Familiarise yourself with your bedder’s routine
How often your bedder comes will depend on your college. At Trinity, for example, it’s every weekday; at John’s, three days a week, and at Newnham, never. (Don’t complain, ladies – it means that at least once a term you’re guaranteed to touch a male in college, even if he is just Henry the Hoover). Knowing when your bedder is likely to knock on your door increases the chances that both you and your room will be presentable when they arrive. In theory. However, if you’re not the sort of superhuman who bleeds Cillit Bang and owns the exact same number of hangers as clothes, you might also want to do the following, just in case…
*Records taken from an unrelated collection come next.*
DFT results

At the r²SCAN+rVV10 level, α-germanium(II) telluride (R3m) (spin polarisation off) shows a formation energy of -0.04 eV per atom. Experiment gives GeTe (R3m) a formation enthalpy of -49.5 kJ/mol, or -0.2565 eV/atom (powder, 298 K).
At the r²SCAN+rVV10 level, Ag2BiGeO5 (Cc) shows a formation energy of -1.02 eV per atom.
According to r²SCAN+U, Fe3GaO6 (R-3m) has a formation energy of -1.70 eV per atom.
According to r²SCAN, the strontium molybdenum tin arsenide SrMo2SnAs6 (P-1) (spin polarisation off) has a formation energy of -0.39 eV per atom.
At the r²SCAN level, WBC (Pnma) shows a formation energy of 0.14 eV per atom.
At the r²SCAN+rVV10 level, Ni3In2Bi5 (P21/m) shows a formation energy of -0.02 eV per atom.
According to r²SCAN+U, the sodium gallium chromium oxide NaGaCr2O4 (R3m) has a formation energy of -2.05 eV per atom.
According to r²SCAN+U, Lu4FeSbO10 (P21/c) has a formation energy of -3.07 eV per atom.
According to r²SCAN+rVV10, the copper gallium rhodium sulfide CuGa2RhS5 (P1) has a formation energy of -0.73 eV per atom.
At the r²SCAN+rVV10 level, the iron tantalum telluride FeTa2Te6 (C2/m) shows a formation energy of -0.30 eV per atom.
According to r²SCAN, CuSc2TaN4 (P21/m) has a formation energy of -1.47 eV per atom.
According to r²SCAN+rVV10, the bismuth protactinium sulfide BiPa2S6 (C2/m) has a formation energy of -1.42 eV per atom.
At the r²SCAN level, TaCr2Al (Fm-3m) shows a formation energy of -0.09 eV per atom.
At the r²SCAN+rVV10 level, the nickel bismuth sulfide Ni4Bi2S (P21) shows a formation energy of -0.04 eV per atom.
According to r²SCAN+rVV10, the chromium ruthenium telluride CrRuTe3 (P2/c) has a formation energy of -0.28 eV per atom.
According to r²SCAN, the calcium tin oxide Ca9Sn3O (P4/mmm) has a formation energy of -1.01 eV per atom.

Simulation summary

| crystal | space group | expt. | theory | result |
|---|---|---|---|---|
| Na₆LiF₇ | R3̄ | - | PBE | formation energy per atom -2.72 eV atom⁻¹ |
| Pb₂TiVO₆ | I4mm | - | r2SCAN | volume per atom 13.4 A^3/atom |
| MgCrSi2 | P4/mmm | - | r2SCAN | magnetization M 0.00 μ_B/atom |
| AlB2 | P6/mmm | Young's modulus 500 GPa (platelet) | PBE | rigidity modulus 115 GPa; Young's modulus (Y) 286 GPa |
| ordered Hg₀.₈Cd₀.₂O | C2 | - | r²SCAN+rVV10 | ρ_calc 10.46 g/cm³; decomposition energy ΔE_d (compound minus competing phases) 24 meV per atom; cohesive energy E_c 2.46 eV atom⁻¹ |
| NaAg4 | P21/m | - | r2SCAN | volume per atom 21.4 A^3/atom |
| Ca2Pb | Fm-3m | - | r2SCAN | ρ_calc 4.37 g/cm³; decomposition energy ΔE_d (compound minus competing phases) 16 meV per atom; cohesive energy E_c 3.03 eV atom⁻¹ |
| CaNiSi2O6 | C2/c | - | r2SCAN | magnetization M 0.00 μ_B/atom |
| CaFe₁₁O₁₆ | Cm | - | r²SCAN+U | largest local moment 4.00 μB; volume magnetization μ_0M 0.00 T; magnetic energy difference ΔE = E_other − E_FM (lowest-energy other order) -65 meV per magnetic atom |
| U2Mn3FeGe4 | C2/m | - | r2SCAN | largest local moment 3.65 μB; volume magnetization μ_0M 0.53 T; absolute value of the spin polarization at E_F 49 %; magnetic energy difference ΔE = E_other − E_FM (lowest-energy other order) -54 meV per magnetic atom |
| SiB5C | C2/m | - | PBE | rigidity modulus 169 GPa; Young's modulus (Y) 391 GPa |
| Mg3BN3 | P63/mmc | - | derived from the RPA on formation and cohesion (on PBEsol's orbitals) | formation energy per nitrogen atom in the random phase approximation -2.28 eV |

| Crystal | Symmetry | Functional | Result |
|---|---|---|---|
| LaNdRb2S4 | P2/m, No. 10 | r²SCAN+rVV10 shifted to the HSE06 gap | long-wavelength refractive index 2.14; optical dielectric constant 4.59; refractive index n (λ = 589 nm) 2.25; optical anisotropy Δn in the long-wavelength limit 0.105; birefringence at 589 nm 0.132; Abbe coefficient 14 |
| Co7Cu2Zr3 | R-3m, No. 166 | r2SCAN | bare plasma frequency ω_pl 2.91 eV; √⟨v_F²⟩ 2.76 ×10⁵ m/s; product of resistivity and mean free path 17.1 ×10⁻¹⁶ Ω m²; plasma frequency along the direction where it is lowest 2.40 eV; maximum plasma energy ħω_p 3.13 eV; resistivity scaling figure of merit ρλ for the best axis 15.1 ×10⁻¹⁶ Ω m² |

* Sc3Hf2N4 (C2/m): DFT-r2SCAN calculated band gap 0.00 eV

Identify an emergency hiding place
Tragic but true: no matter how many times you go to Sunday Life and realise that Schopenhauer was actually talking about the club when he said that “life is a constant process of dying”, you will still find yourself there every week, valiantly chugging a rainbow of VKs. If you make it to your Monday 9am, you’re a better person than I am (or maybe you’re just a Natsci). I’ve lost count of the number of mornings I’ve partially regained consciousness to the sound of my bedder outside my door and the sight of a room not yet recovered from last night’s pres, on top of a weekend of unmonitored mess. The albeit short-term* solution? Bundle the debris under the bed, into the wardrobe, or out of the window. If you’re lucky enough to have an en suite, shove it all in there. This is doubly effective as you can then lock the door, turn on the shower and hide alongside it.
*guaranteed to become long-term.
Chatting to your bedder is vital in showing them that you’re more than just a messy room; you’re a total mess, full-stop. While most of us see uni as a chance to reinvent ourselves, and will do anything – at least in the first few weeks of term – to convince our supervisors and anyone we’ve conned into being our friend that we’ve got things sorted, bedders are not so easy to fool. After all, they’ve witnessed the aftermath of one too many all-nighters and can see that your laundry pile is fast overtaking the Empire State Building in height. While pastoral care isn’t in their job description, it’s reassuring to know that they’ll offer sympathy rather than an essay extension if they find out you’ve made yourself ill.
Embrace the fact that your bedder is one of the few people at Cambridge who doesn’t know or mind about your academic performance.